While I was managing a project for Electronic Arts I began playing more of their games. Depending on your perspective the level of detail included can either be great or a real pain. If your favorite football team was on the top of the heap when the stats were taken it is great. But what if, like me, you are a Buffalo Bills fan? Not so good, eh? If you are from the United States, FIFA World Cup can be extremely frustrating. No matter how you play the game you are unlikely to pull off a major victory based on statistics. Hard core players can change the stats and build a better team but maintaining that much detail can be overwhelming.

Managing a project can cause much the same information overload.
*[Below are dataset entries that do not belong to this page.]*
formula & symmetry & system & theory & remark & E(−/0) - E$_{VBM}$ [eV] \\
\hline
Li4Ca2MgSi2N6 & C2/m & N vacancy & ML-r2SCAN with HSE06 band edges & further charges may be stable & 3.97 \\
B3 Ga1 N4 & Pm & antisite nitrogen on the boron sublattice & ML-r2SCAN with HSE06 band edges & further charges may be stable & 3.13 \\
Ag3 Ge3 P6 Sn2 & I$\bar{4}$3m & silicon on the phosphorus site & ML-DD-RSH-CAM & further charges may be stable & 0.01 \\
O7 Si2 Y2 & P2$_1$/c & magnesium on the yttrium site & ML-r2SCAN with HSE06 band edges & further charges may be stable & 1.65 \\
Al2 Ga1 Sb3 & Cc & calcium on the gallium site & ML-DFT-HSE06 & further charges may be stable & 0.02 \\
Al3 C3 Sc1 & P6$_3$/mmc & magnesium on the scandium site & ML-DD-RSH-CAM & further charges may be stable & 0.00 \\
Br1 O4 Y3 & Cmcm & gallium on the oxygen site & ML-DFT-HSE06 & further charges may be stable & 4.01 \\
ScAlN2 & Pmc21 & Si on Al's site & ML-DD-RSH-CAM & further charges may be stable & 4.60 \\
Dy2 O11 Te4 & C2/c & nitrogen on the oxygen site & ML-r2SCAN with HSE06 band edges & further charges may be stable; 4f levels left out & 1.38 \\
C$_6$H$_4$N$_4$O$_2$Zn & P2$_1$2$_1$2$_1$ & oxygen vacancy defect & ML-r2SCAN with HSE06 band edges & further charges may be stable & 4.00 \\
Ca2 La2 O11 Pt1 V2 & C2/c & antisite platinum on the lanthanum sublattice & ML-r2SCAN with HSE06 band edges & further charges may be stable & 1.10 \\
As2 B1 K3 & C2/c & beryllium on the boron site & ML-DD-RSH-CAM & further charges may be stable & 1.19 \\
F1 Ga3 O4 & Pc & fluorine vacancy defect & ML-r2SCAN with HSE06 band edges & further charges may be stable & 3.90 \\
As2 Cd1 Si1 & I$\bar{4}$2d & phosphorus on the silicon site & ML-r2SCAN with HSE06 band edges & further charges may be stable & 1.39 \\
ordered Mg$_{0.75}$Hg$_{0.25}$Te & P$\bar{4}$3m & lithium on the mercury site & ML-r2SCAN+rVV10 with HSE06 band edges & further charges may be stable & 0.33 \\
Sr2Sc2O5 & P4/mmm & Li on Sr's site & ML-DFT-HSE06 & further charges may be stable & 0.37 \\
B1 Ga1 In2 S4 & I$\bar{4}$ & magnesium on the indium site & ML-r2SCAN with HSE06 band edges & further charges may be stable & 1.17 \\
La2 O3 & P$\bar{3}$m1 & nitrogen on the oxygen site & ML-PBE0 & further charges may be stable & 2.50 \\
Ba1 F2 O7 Si2 Y2 & P$\bar{1}$ & potassium on the barium site & ML-DFT-HSE06 & further charges may be stable & 0.69 \\
B4C & R-3m & Zn on C's site & ML-DD-RSH-CAM & further charges may be stable & 1.97 \\
Al2Te5 & C2/m & N on Te's site & ML-r2SCAN+rVV10 with HSE06 band edges & further charges may be stable & 0.05 \\
Cu2 K1 Nb1 Se4 & Ama2 & holmium on the copper site & ML-r2SCAN+rVV10 with HSE06 band edges & further charges may be stable; 4f levels left out & 2.00 \\
Hg1 Mg1 P4 Si2 & I$\bar{4}$ & lithium on the mercury site & ML-r2SCAN with HSE06 band edges & further charges may be stable & 0.07 \\
Cr2 Ga1 O8 Rb1 & C2/m & phosphorus on the chromium site & ML-DFT-HSE06 & further charges may be stable & 1.32 \\
Ba2Ta2O7 & C2/m & W on Ta's site & ML-r2SCAN with HSE06 band edges & further charges may be stable & 5.24 \\
Cd2GeSe4 & Pnma & Se on Ge's site & ML-r2SCAN with HSE06 band edges & further charges may be stable & 1.41 \\
YCuSc4S8 & R3m & Fe on Y's site & ML-r2SCAN+rVV10 with HSE06 band edges & further charges may be stable & 1.14 \\
ScBiO3 & I41/a & Mg on Sc's site & ML-DD-RSH-CAM & further charges may be stable & 0.86 \\
Zn2TeSe & P3m1 & Li on Zn's site & ML-DD-RSH-CAM & further charges may be stable & 0.05 \\
Ga2O3 & C2/m & Fe on Ga's site & ML-DFT-HSE06 & further charges may be stable & 3.65 \\
Cu2MgSiSe2S2 & Fmm2 & Sc on Mg's site & ML-r2SCAN with HSE06 band edges & further charges may be stable & 2.18 \\
Cu1 Ge1 N2 & I$\bar{4}$2d & copper vacancy defect & ML-DFT-HSE06 & further charges may be stable & 0.42 \\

The key is to identify the right balance between enough and too much. Let’s take a look at that balance for 3 areas: Project Schedules, Meeting Minutes and Messages.

Project Schedules. Project Schedules are notorious for either a complete lack of information or radical overload. When planning and tracking your projects there are a couple of things that can help make it manageable.

  1. 4 – 80 rule. Ideally task effort should be between 4 and 80 hours per resource. Instead of having 1 hour to review a document, 1 hour to make changes, 1 hour to review it again, and 1 more to approve, combine the effort and create one task to “Review and Approve.”

    Task over 80 hours per person are difficult to truly estimate. If I’m asked to do something that it is more than 2 weeks of effort I need to break it down further to fully understand what is expected. An exception to this rule is fixed duration tasks like support where you know it is a certain amount of effort and no more. If 80 becomes too granular for tracking purposes, make sure to include a separate checklist of items that make up that task. This allows progress to be tracked and keeps the team from burning the entire budget without accomplishing anything.
  2. Avoid recurring tasks. Don’t set up a task for each meeting. MS Project allows you to create a “Recurring Task” for things like status meetings. This actually creates multiple tasks that you will need to track against. Too much detail. Instead, create a single task for each meeting that spans the entire project. You may even be able to combine all meetings into one if it is clear who should be charging for which meetings.
  3. Off load. When you manage multiple vendors or departments push some of the effort to the PM or Team Lead for those groups. Set expectations for the timelines, deliverables and level of reporting you are expecting but let them handle the details.

Next time we will continue with ideas on how to avoid information overload with Meeting Minutes and Messages.

1 comment:

Josh said...

Great post Tom, I hereby find myself guilty of too much detail in some of my project schedules by including single tasks that are less than 4 hours in duration.

I think I can find opportunities to consolidate in some cases, and in others the task may be distinct enough that it deserves its own 2 hour block, etc. It still comes down to making the process fit the project, but this is a great rule of thumb.